Midweek @ Musings: Remembrance

It’s that time of year again — a time when I feel uncomfortably out of step with my home country & culture.

Nine years ago, I had lived in the UK for a little over a year.  One Tuesday in September, I decided to take a day off and go shopping in London.  I have vivid memories of the day:  both the very nice winter coat that I bought, and the “buzz” on the streets in mid-afternoon, as people learned of the September 11 terrorist attacks.  Like everyone, I was gripped with shock and sadness.  I didn’t know anyone who was personally affected, but it was a tragedy nonetheless.  I greatly appreciated the support from friends, and the moment of silence observed in our office the next day.
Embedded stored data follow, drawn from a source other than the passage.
{"compound": "HfNiB₃", "space_group": "Cmcm", "method": "ML-r²SCAN", "lowest plasma frequency [eV]": 2.81}
{"compound": "Sc₇AlCl₁₂", "space_group": "R3", "system": "at 300 K", "method": "ML-r²SCAN", "isochoric heat capacity [MJ/(m³ K)]": 1.61}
ML-r2SCAN predicts that hexagonal GaNiMoC (P63mc, hexagonal) has a unscreened plasma energy of free electrons of 3.68 eV.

Estimates, from a fitted model

# ML-estimated zero-frequency dielectric constant; ML-estimated thermal conductivity [W/m·K]; ML-estimated elastic modulus [GPa]; ML-estimated energy of formation [eV/atom]
Sc<sub>0.15</sub>Al<sub>0.85</sub>N | 12.3 7.7 262 -1.7
AgH | 16.7 3.47 52 0.19
Rb<sub>2</sub>Mg<sub>2</sub>ZrP<sub>8</sub>O<sub>25</sub> | 6.4 2.24 93 -2.7
YbCsSe2O6 | 8.9 1.83 48.7 -2.0
Ca4La3HoO10 | 24.1 1.40 150 -3.6
Ba<sub>1.84</sub>Pb<sub>0.16</sub>YbNbCe<sub>0.018</sub>O<sub>6.04</sub> | 37.9 2.55 175 -3.4
CaCo0.828Mg0.092Al0.16Si1.92O6 | 8.3 3.75 162 -3.0
Sc<sub>0.11</sub>Al<sub>0.89</sub>N | 11.2 9.8 269 -1.7
Y<sub>2</sub>Sc<sub>2</sub>MnCoO<sub>9</sub> | 17.7 2.36 204 -3.2
Cs<sub>0.2</sub>K<sub>0.8</sub>F | 6.1 2.01 38.6 -2.9
InH3C1.75Hg0.25O5 | 7.0 1.46 31.8 -1.2
Mg<sub>0.79</sub>Zn<sub>0.21</sub>O | 11.4 9.8 273 -2.8
CsZr<sub>0.66</sub>W<sub>1.34</sub>O<sub>6</sub> | 23.7 1.58 96 -2.6
MnFeO<sub>3</sub> | 18.9 6.5 189 -1.9
Ca<sub>2</sub>MgTeO<sub>6</sub> | 13.1 3.62 202 -2.7
Pb4HoSc3O10 | 49.4 1.49 105 -2.6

Estimates, from a fitted model

compound | ML-estimated room-temperature thermal conductivity [W/(cm K)]
Cd₉Sn₃As₁₀, 0.0147
AgAs₂, 0.0397
K₂Na₂Al₂S₅, 0.0117
B3BrCa5O9, 0.0237
CeOS₂Sb, 0.0091
RbCaBr3, 0.0085
CuCo₀.₈Sn₁.₂S₄, 0.0160
KY(MoS₄)₂, 0.0170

Estimates, from a fitted model

# ML-estimated formation enthalpy [eV/atom]; ML-estimated rigidity [gigapascals]; ML-estimated Young's modulus [GPa]; ML-estimated highest phonon frequency [cm-1]; ML-estimated thermal conductivity [W/m·K]
Na2CoGe2Se6 is -0.64, 11.2, 29.9, 319, 1.02
LaAl0.85Ni4.15 is -0.45, 55, 149, 323, 24.1
SiPb3 is 0.18, 13.4, 34.6, 273, 8.9
K5SnF9 is -3.00, 15.6, 38.8, 480, 1.87
Ba<sub>2</sub>YH<sub>7</sub> is -0.64, 25.4, 63, 1284, 3.10
TiTl (Fm-3m) is -0.04, 45.8, 118, 196, 17.8
Eu<sub>2.75</sub>Dy<sub>0.25</sub>Fe<sub>5</sub>O<sub>12</sub> is -2.43, 64, 166, 723, 4.03
YbGaO<sub>3</sub> (Pnma) is -3.02, 89, 237, 685, 5.1
Cu12Pt7 is -0.12, 65, 177, 242, 139
Cs<sub>3</sub>In<sub>3</sub>Bi<sub>2</sub>Se<sub>9</sub> is -0.83, 11.1, 28.6, 226, 0.402
KFeIClF<sub>11</sub> is -1.84, 9.0, 22.7, 755, 0.93
Li<sub>3</sub>Ru<sub>2</sub>Br<sub>9</sub> is -0.99, 8.4, 22.1, 337, 1.12
Os<sub>3</sub>C is 0.08, 191, 469, 451, 26.6
Nb<sub>17</sub>Ge<sub>31</sub> is -0.38, 119, 288, 269, 15.1
FeSbCl<sub>5</sub> is -1.00, 8.4, 21.5, 344, 0.76
TbFeSb2 is -0.63, 38.1, 100, 213, 7.9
# Values estimated by a neural network for known or invented materials

SrCa2Ni (Cmcm, No. 63), (111) facet
functional: an ML model of the study of adsorption in HSE06+D4 (starting from r2SCAN's structures)
adsorption energy of H by HSE06+D4: -0.86 eV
# Neural-network predictions for real and hypothetical materials (not calculations)

Crystal, Space group, Theory, n(0)
Cd9V4O18Br2, P-1, ML-r2SCAN shifted to the HSE06 gap, 2.04
Be2Sb2O7, Fd-3m, ML-r2SCAN shifted to the HSE06 gap, 1.86
NiBiIO6, P-31c, ML-r2SCAN+U shifted to the HSE06 gap, 2.16
CaBa4GeBr6F6, C2/c, ML-r2SCAN+rVV10 shifted to the HSE06 gap, 1.83
SrMn2(PO4)2, P-1, ML-r2SCAN+U shifted to the HSE06 gap, 1.67
C5HF4Sr, P21212, ML-r2SCAN+rVV10 shifted to the HSE06 gap, 1.70
Bi2O9Se2, P-1, ML-r2SCAN shifted to the HSE06 gap, 1.99
PaLi2Ba2S5, C2/m, ML-r2SCAN+rVV10 shifted to the HSE06 gap, 2.17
# Output of a DFT surrogate for real and hypothetical materials (not first-principles results)

crystal	space group	system	method	remark	defect formation energy at mid-gap [eV]
Rh2O3(II)-type Al2O3	-	substitutional vanadium impurity at the aluminum site, at the defect's most favorable μ limit	ML-r2SCAN with HSE06 band edges	further charges may be stable	0.92
SrSiO3	R-3m	Sr_i defect, at the defect's most favorable μ limit	ML-r2SCAN with HSE06 band edges	further charges may be stable	7.64
AlSb	P63mc	Te on Sb's site, in the growth that favours it most	ML-r2SCAN+rVV10 with HSE06 band edges	further charges may be stable	0.56
La2SiO5	C2/c	Sb on O's site, in the growth that favours it most	ML-r2SCAN with HSE06 band edges	further charges may be stable	2.97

Output of a DFT surrogate (not calculations):

Compound	Space group	System	Functional	Surface energy [J/m²]
WFe3	Cmcm, orthorhombic	(010) slab	ML-r2SCAN	2.63
ScTi3Mo2C6	R-3m	(10-110) surface	ML-r2SCAN	1.81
| Formula | Functional | Interface energy [J/m²] |
|---|---|---|
| ZrC/Si(110) Schottky junction | ML-DFT-r2SCAN | 0.90 |
| Mo3Si/4H-SiC(000-1) Schottky junction | ML-DFT-r2SCAN | 2.21 |
| Sc5Si3/F-terminated diamond(001) Schottky junction | ML-DFT-r2SCAN | -2.51 |
| Pd/BeTe(110) Schottky junction | ML-DFT-r2SCAN | -0.60 |
| Mg3La on c-BN(001) | ML-DFT-r2SCAN | 2.69 |
| NbSi2/CdTe(001) Schottky junction | ML-DFT-r2SCAN | 1.51 |
| IrGe/α-Ga2O3(0001) Schottky junction | ML-DFT-r2SCAN | 1.47 |
| ZrGa2 on ZnS(110) | ML-DFT-r2SCAN | 0.42 |
| Rh2Sn/GaN(0001) Schottky junction | ML-DFT-r2SCAN | 1.49 |
| ScIr/BAs(110) Schottky junction | ML-DFT-r2SCAN | 0.70 |
| VPd2 on H-terminated diamond(001) | ML-DFT-r2SCAN | 1.83 |
| PtSn/ZnTe(110) Schottky junction | ML-DFT-r2SCAN | 0.90 |
| PtSn/AlN(0001) Schottky junction | ML-DFT-r2SCAN | 2.16 |
| WIr/CdSe(0001) Schottky junction | ML-DFT-r2SCAN | 1.46 |
| PtSi/CdSe(0001) Schottky junction | ML-DFT-r2SCAN | 0.84 |
| Sc/AlGaN2(10-10) Schottky junction | ML-DFT-r2SCAN | -3.89 |
| YRh2/InP(110) Schottky junction | ML-DFT-r2SCAN | -0.16 |
| LaB6/ZnTe(110) Schottky junction | ML-DFT-r2SCAN | 1.06 |
| α-FeSi2 on ZnTe(110) | ML-DFT-r2SCAN | 1.87 |
| YIn/InGaAs2(110) Schottky junction | ML-DFT-r2SCAN | -0.83 |
| Y5Si3/CdS(10-10) Schottky junction | ML-DFT-r2SCAN | -1.99 |
| Zr5Te4 on InAlAs2(001) | ML-DFT-r2SCAN | 0.23 |
| Ti5Sn3/GaSb(110) Schottky junction | ML-DFT-r2SCAN | 0.31 |
| VNi3/CdSe(0001) Schottky junction | ML-DFT-r2SCAN | 1.05 |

Formula & Symmetry & Functional & Surface energy [J m-2] \\
\hline
(0 1 1)-oriented AlSc$_2$Sn$_2$ surface & Immm, #71 & ML-DFT-r2SCAN & 0.9 \\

Output of a DFT surrogate for materials that may not exist (not calculations).

tetragonal CoPd2Zn3 (space group P4/mmm, tetragonal); ML-r²SCAN; ρλ 14.1 ×10⁻¹⁶ Ω m²
triclinic FrAm(MoO4)2 (space group P-1, triclinic); ML-r²SCAN shifted to the HSE06 gap; n at 589 nm 1.93
monoclinic Y3Zn3Pt2 (space group C2/m, monoclinic); ML-r²SCAN; interband ε_2 at 1 eV 39.1
monoclinic KMoO3F (space group P2_1/m, monoclinic); ML-r²SCAN shifted to the HSE06 gap; α_direct at λ = 589 nm 0.0 per μm
rhombohedral Li2SnCCl6 (space group R3, rhombohedral); ML-r²SCAN+rVV10; effective mass of holes in the a–b plane 3.2 m_e
monoclinic Mg3Ag6Cd2 (space group C2/m, monoclinic); ML-r²SCAN; reflectance at a wavelength of 450 nm 71.9 %
monoclinic BiPt3Te5 (space group P2/m, monoclinic); ML-r²SCAN; total density of states (TDOS) at E_F 0.352 per eV per atom
quadruple perovskite LaMn7O12 (space group C2/m, monoclinic); ML-r²SCAN+U; total density of states (TDOS) at E_F 0.127 per eV per atom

Properties predicted by machine learning for real and hypothetical materials

With ML-DFT (r2SCAN), we obtain for K3Ga2P3O12 (P-1) a hole DOS mass mdh of 12 m₀.
With ML-r2SCAN+rVV10, we obtain for ScSCl (Pmmn) a hole DOS mass mdh of 1.3 m₀.
With ML-r2SCAN+U, we obtain for Re4MgLa3O12 (P1) a hole DOS mass mdh of 5 m₀.
Calculations on CuCaCsH4 (P21/m) with ML-DFT (r2SCAN) yield a hole DOS mass mdh of 5 m₀.
Calculations on In4Na15As6Br30Cl15 (P-1) with ML-r2SCAN+rVV10 yield a hole DOS mass mdh of 6 m₀.
With ML-DFT (r2SCAN), we obtain for OsBaF6 (R-3m) a hole DOS mass mdh of 19 m₀.
With ML-r2SCAN+rVV10, we obtain for CeCsK2Cl6 (P-1) a hole DOS mass mdh of 22 m₀.
Calculations on MgCu2F6 (Pnnm) with ML-DFT (r2SCAN) yield a hole DOS mass mdh of 17 m₀.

ML-r2SCAN+rVV10 with HSE06 band edges gives the Ta (111)/single-layer BiOCl contact (remark: this method failed a lab check) an n-type Schottky barrier of -0.59 eV.

ML-r2SCAN+rVV10 with HSE06 band edges predicts that ThGe (100) on an AlPO4 (10-10) substrate (remark: this method failed a lab check) has an n-type Schottky barrier of 0.88 eV.

ML-HSE06 hybrid DFT predicts that CsTlSnSe2 (space group C2/m) has a predicted band gap of 1.27 eV.

ML-r2SCAN+U and HSE06 predicts that tetragonal LiCrTiO4 (space group P4122, no. 91) has a static dielectric constant of 15.6.

ML-r2SCAN+rVV10 gives the Rh (110)/single-layer SnS contact an unrelaxed interfacial cleavage energy of 3.75 J/m².

ML-HSE06 hybrid DFT gives tetragonal PrOF (space group P4/nmm, no. 129) (remark: 4f levels left out) a predicted band gap of 6.36 eV.

ML-r2SCAN meta-GGA predicts that the (110) surface of Cs2GaAlSe4 (space group C2) has a specific surface energy of 0.13 J/m².

ML-DFT (PBEsol) predicts that a (0 1 1)-oriented orthorhombic In3O3N surface (space group Ima2, no. 46) has a specific surface energy of 1.11 J/m².

ML-r2SCAN+rVV10 predicts that La(111) on LiYF4(112) (scheelite structure) (remark: this method failed a lab check) has an interface separation energy of 0.72 J/m².

ML-r2SCAN+rVV10 gives tetragonal Sr23Zn8ReTe24S8 (space group P-42m, no. 111) a B_0 of 40.9 GPa.

ML-r2SCAN meta-GGA predicts that the (20-1) surface of Na6Pd5Sn (space group P2/m) has a work function of 2.73 eV.

an ML model of a dielectric-dependent hybrid + spin-orbit coupling predicts that β-(Al0.125Ga0.875)2O3/β-Ga2O3 on β-Al0.75Ga1.25O3(001) (remark: this method failed a lab check) has a conduction band offset (β-Ga2O3 relative to β-Al0.25Ga1.75O3) of -0.20 eV.

ML-r2SCAN meta-GGA gives a neutral C-site vacancy in rhombohedral ThNbC2 (space group R-3m, no. 166) (C-rich conditions) a formation enthalpy of 0.45 eV.

ML-r2SCAN+rVV10 gives a neutral B vacancy in Ca3B2P4 (space group I-42d) (B-rich) a formation enthalpy of 1.69 eV.

ML-r2SCAN+rVV10 with HSE06 band edges predicts that a Zr (0001)/MgF2 (101) stack has an n-type Schottky barrier of 2.49 eV.

ML-r2SCAN meta-GGA predicts that hexagonal ScCu6Ga4 (space group P-6m2, no. 187) has a plasma frequency ω_p of 5.41 eV.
AsB3Rb4S10Se2 in P-3m1 by ML-r2SCAN+rVV10 => rigidity modulus 8.5 GPa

# Estimates from a network trained on simulations for materials that may not exist (not calculations)

Task: estimate the ML-r²SCAN+rVV10 result for cubic CsF(100) on top of hexagonal perovskite Ba5Nb4O15(0001) (remark: this method failed a lab check).
Answer: separation work 0.6 J m-2

Task: estimate the ML-HSE06 on a learned potential's paths result for oxygen vacancy migration in SrBiO2I (Cmcm, #63) (ion charge: -2, path: the easiest).
Answer: migration energy 0.5 eV

Q: What does an ML model of the study of a defect (r²SCAN+rVV10, against HSE06's band edges) give for tin incorporated on the antimony sublattice (Sn(Sb)) in antimony(III) telluride (R-3m, #166) (remark: further charges may be stable)?
A: The defect formation energy E_f (EF at midgap, most favorable chemical potentials) is -0.2 eV.

Q: What does ML-hybrid DFT (HSE06) give for amorphous Ge-La-Mg-O-N (cation ratio Ge:La:Mg = 79:13:8, N/(N+O) = 0.07) (remark: a learned potential made the glass)?
A: The predicted energy gap including band tails is 4.2 eV.

Q: What does ML-r²SCAN with HSE06 band edges give for carbon incorporated on the antimony sublattice (C(Sb)) in Sr3Ga3SbSi2O14 (P321, #150) (in the growth that favours it most) (remark: further charges may be stable)?
A: The defect formation enthalpy with the Fermi energy at midgap is 2.5 eV.

Task: estimate the ML-hybrid DFT (HSE06) result for CdSi2O5 (Pbam).
Answer: high-frequency dielectric constant 3.4

Q: What does ML-HSE06 with spin–orbit coupling give for In0.6875Al0.3125As0.375P0.625/In0.125Al0.625Ga0.25As0.3125Sb0.6875 on GaSb(001) (remark: this method failed a lab check)?
A: The barrier height for holes going from In0.6875Al0.3125As0.375P0.625 to In0.125Al0.625Ga0.25As0.3125Sb0.6875 is -0.4 eV.

Q: What does an ML model of a learned potential give for amorphous Ge0.55Al0.45Ox?
A: The specific mass is 3.3 g/cm³.

Task: estimate the ML-DFT (r2SCAN) result for Al3Zr on amorphous HfO2 (remark: a learned potential made the glass; this method failed a lab check).
Answer: EWF 3.5 eV

Task: estimate the ML-r²SCAN+rVV10 result for C12H22CoN4O6 (P-1, #2).
Answer: effective mass of a hole (m*h) 24 m_0

Q: What does ML-DFT (r2SCAN) give for TiZn7 (Fm-3m, #225)?
A: The compression modulus is 99 GPa.

Task: estimate the ML-DFT (r2SCAN) result for KLa2AlTa2O10 (C2/c, #15).
Answer: electron effective mass 1.2 m_0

But I wasn’t ready for the ensuing changes in American culture and attitudes.  People were fearful, suspicious of anyone with darker skin.  The US government capitalized on this fear, using it to justify the 2003 Iraq invasion.  Anyone who did not support the war was considered anti-American.  When I returned permanently to the US in 2004, I was surprised to see the American flag, well, just about everywhere.  And there was a level of nationalistic fervor that I’d never experienced.  Memorial Day and Veterans Day, which were created to remember military service and loss, had become opportunities for many to celebrate American military power instead.

There’s also a new holiday, created in 2001: Patriot Day is intended as a day of remembrance for those who lost their lives in the 2001 attacks.  A tragedy of such magnitude clearly should not be forgotten.  But patriotism is defined as national loyalty and defense of one’s country — what does that have to do with remembrance?  I can’t help feeling that the day itself has become yet another way to stir up militaristic feelings in a certain segment of the American population.  I just don’t get it, and it makes me feel a bit sick.

Sometimes I wonder: if I had been in the US on September 11, 2001, would I feel differently?  Possibly, but I can’t change that.  So I go against the grain, and do not fly a flag.  I still remember the day, but I do so quietly and in my own way.  And I hope that someday I will feel at home again in this country.

4 thoughts on “Midweek @ Musings: Remembrance

  1. Laura, most people don’t get the opportunity to step outside of their culture by living somewhere else for a while, to see it from afar. Surrounded and influenced by their culture, people don’t have the perspective which you have. You see your country somewhat in the way that Canadians do, living next to a huge country whose main industry is its military. I love you for your courage in expressing this and hope you never lose your instinct for peace nor your capacity for critical thought.

  2. I didn’t realise that Patriot Day existed, so thanks for letting me know about that. I think it is important to remember these tradegies (not sure I can ever forget the fear and sadness I felt on 9/11) but I do think patriotism can lead to problems. Here in the UK it is almost rude to be patriotic as it almost always leads to offending someone. Sorry to hear that you don’t feel at home in your own country – I hope this changes for you some time soon.

    • Jackie, thanks for your comments. You’ve made me think about how my experience living in the UK may have influenced my reaction to displays of patriotism. As for feeling at home in my country, having talked to other expats I know it’s not uncommon to feel a bit out of step when you return. Some people assimilate back into their homeland quickly, but we most definitely have not, and it’s an odd feeling. Thanks for your support!